There are several requirements, basic rules, which must be obeyed for the wire-numbering to be correct. These are described in the following.

 

In connection with wire-numbering, the terms “electrical node”, and especially the variation “sub-node”, are often used. These terms are specific for cadett ELSA and somewhat unusual among other electronics and electric technology.

 

In principle, an electrical node is several connections that are directly connected with each other so that they are on the same electrical potential. A sub-node is the same, but terminals and sockets are from a sub-node perspective treated as breaks.

 

Within a sub-node, all involved connection points are connected in a chain. They are so to say “sewn” together, one after the other. First, the chain begins with an outgoing wire from the first connection point. This wire ends in connection point number 2 in the chain, where it therefore constitutes the ingoing wire. From there, the wire-chain continues with a new wire to connection point number 3, and so forth until all the connection points in the node have been connected.

 

There are never more than two wires connected to each connection point, one ingoing and one outgoing.

 

There is an exception from this, namely terminals. To a terminal, it is possible to connect more than two wires. Besides, they are also separated by an internal and an external side. That is, however, a chapter of its own.

 

Please note that what is said above still primarily refers to the physical reality, not to the circuit diagram. Two physical wires do not need to be drawn as two lines, because they can be represented with one single line in a circuit diagram.

 

Each wire (electrical connection, conductor) has a unique wire-number.

 

This means that a connection point of a symbol, can have no wires connected, one wire connected, or two wires connected. In a circuit diagram this is always drawn as one single line, but that line can represent up to two wires.

 

Below, the simple basic rules which define a correctly wire-numbered sub-node are stated:

 

1.Connection points which are not connected to anything, should not have any wire-number symbols.

 

2.In the beginning of a wire-chain, there must be a connection point with one outgoing wire-number only.

 

3.In the end of a wire-chain, there must be a connection point with one ingoing wire-number only.

 

4.In all other connection points of a wire-chain, there must be both an ingoing and an outgoing wire-number, where the ingoing and outgoing wire-numbers must differ.

 

5.Each outgoing wire-number must have a corresponding ingoing wire-number in the chain.

 

6.There must never be two or more identical ingoing wire-numbers or two or more identical outgoing wire-numbers in the same chain.
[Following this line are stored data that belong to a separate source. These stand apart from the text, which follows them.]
Simulation summary

DD-r2SCAN run on hexagonal gallium nitride, titanium interstitial (Tiᵢ), M_tot = 0 μ_B at q = +4, M_tot = 1 μ_B at q = +3 (remark: an unsure charge correction) finished: mass-weighted displacement ΔQ between the charge states (+4/+3) = 1.87 amu^½ Å, largest displacement of an atom between the charge states (+4/+3) = 0.16 Å
r2SCAN run on silicon-I, tellurium–gold complex (Te_{Si}–Au_{Si}), M_tot = 2 μ_B at q = +1, M_tot = 1 μ_B at q = 0 (remark: the spin is unsure) finished: mass-weighted displacement ΔQ between the charge states (+1/0) = 2.37 amu^½ Å, largest displacement of an atom between the charge states (+1/0) = 0.12 Å
HISS run on w-aluminum nitride, antisite nitrogen on the aluminum sublattice (N_{Al}), spin state with total moment 0 μB for defect charge 0 and 1 μB for defect charge -1, metastable form of the defect at charge 0 finished: mass-weighted displacement ΔQ between the charge states (0/-1) = 1.96 amu^½ Å, largest displacement of an atom between the charge states (0/-1) = 0.24 Å
DD-r2SCAN run on InGaZnO4 (space group P2/m), vacancy of O next to a vacancy of O, with its cations ordered, on the O site with 3 In + 1 Zn neighbours at a mean 2.12 Å and the O site with 3 In + 1 Zn neighbours at a mean 2.12 Å, net spin 1 μB at charge +1 and 0 μB at charge 0, in a metastable form at charge 0 (remark: one charge is never the lowest (negative U)) finished: mass-weighted displacement ΔQ between the charge states (+1/0) = 7.29 amu^½ Å, largest displacement of an atom between the charge states (+1/0) = 0.48 Å
HSE06 run on α-Al2O3 (space group R-3c), interstitial Au, net spin 0 μB at charge +5 and 1 μB at charge +4 (remark: the same atoms are lower as another defect; one charge is never the lowest (negative U); an unsure charge correction) finished: mass-weighted displacement ΔQ between the charge states (+5/+4) = 1.57 amu^½ Å, largest displacement of an atom between the charge states (+5/+4) = 0.18 Å
HSE06 run on beta-gallium(III) oxide, substitutional carbon impurity at the oxygen site (C_{O}), on O bonded to 3 Ga at 1.87 Å on average, magnetization 1 μB per cell at charge +1 and 0 μB per cell at charge 0 (remark: one charge is never the lowest (negative U)) finished: mass-weighted displacement ΔQ between the charge states (+1/0) = 2.41 amu^½ Å, largest displacement of an atom between the charge states (+1/0) = 0.19 Å
HISS run on monoclinic HfO2 (space group P21/c), N on O's site, on the O site with 3 Hf neighbours at a mean 2.08 Å, net spin 1 μB at charge +6 and 0 μB at charge +5, in a metastable form at charge +5 (remark: it has rearranged away from the named sites; an unsure charge correction) finished: mass-weighted displacement ΔQ between the charge states (+6/+5) = 3.64 amu^½ Å, largest displacement of an atom between the charge states (+6/+5) = 0.42 Å
HSE06 run on quartz (silica) (space group P3₂21), gold interstitial (Auᵢ), spin state with total moment 1 μB for defect charge 0 and 0 μB for defect charge -1, metastable form of the defect at charge 0 (remark: one charge is never the lowest (negative U)) finished: mass-weighted displacement ΔQ between the charge states (0/-1) = 2.98 amu^½ Å, largest displacement of an atom between the charge states (0/-1) = 0.24 Å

Expressed differently, it is forbidden to have several wires with the same wire-number in the same wire-chain.

 

The lines that you draw in the circuit diagram to define which symbols are connected to each other are only there to define the electrical connection. They have nothing to do with the wiring sequence. They should not have that either, since a circuit diagram primarily defines the function of a design, not the physical realisation of it. The wiring sequence is completely controlled by wire-numbers.

 

Here can, however, be noted that other document types can be used, such as connection diagrams, where the connection sequence is shown graphically. Such a document can be seen as a graphical wire list and should not be confused with a circuit diagram, which is a function describing document.